The small but mighty 13-man crew of sketch scribes, videographers and quirky performers has been packing the house at Wall Street for some time, with nearly a decade of experience already under their belts.
The only group of their kind in Central Ohio (classifying themselves as a lesbian, gay, bisexual, transgender sketch comedy troupe), SNP creates, writes, produces and performs a full two-hour show packed with not only sketch comedy, but drag performances, fully choreographed dance and musical numbers, video skits and even some Irish step dancing—all of which is put together in four weeks on a pretty nonexistent budget.

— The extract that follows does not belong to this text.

DFT results

wurtzite AlN (space group P63mc), Na on Al's site, in its lowest form at each charge / r²SCAN (remark: not checked against measurements) / lowest principal value of the elastic dipole (positive if it expands the crystal) (charge -2, Fermi level at the valence band top): -1.5 eV / middle principal value of the elastic dipole (positive if it expands the crystal) (charge -2, Fermi level at the valence band top): 21.9 eV / highest principal value of the elastic dipole (positive if it expands the crystal) (charge -2, Fermi level at the valence band top): 21.9 eV
beta-Si3N4, P_Si-C_Si pair, ground-state configuration in each charge state / DD-r2SCAN (remark: not checked against measurements) / lowest principal value of the elastic dipole (positive if it expands the crystal) (charge -1, Fermi level at the valence band top): -13.6 eV / middle principal value of the elastic dipole (positive if it expands the crystal) (charge -1, Fermi level at the valence band top): -13.4 eV / highest principal value of the elastic dipole (positive if it expands the crystal) (charge -1, Fermi level at the valence band top): 0.5 eV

"It's really amazing what they do," said Nick Dennis, a former employee of Wall Street who's been around the group since its inception and now acts as the group's emcee on show nights. "They offer something that anyone can enjoy. There's the sketch comedy and the drag show, they've had cloggers, there's been burlesque performers and the Columbus Stompers. They really try to incorporate so much Columbus-based entertainment."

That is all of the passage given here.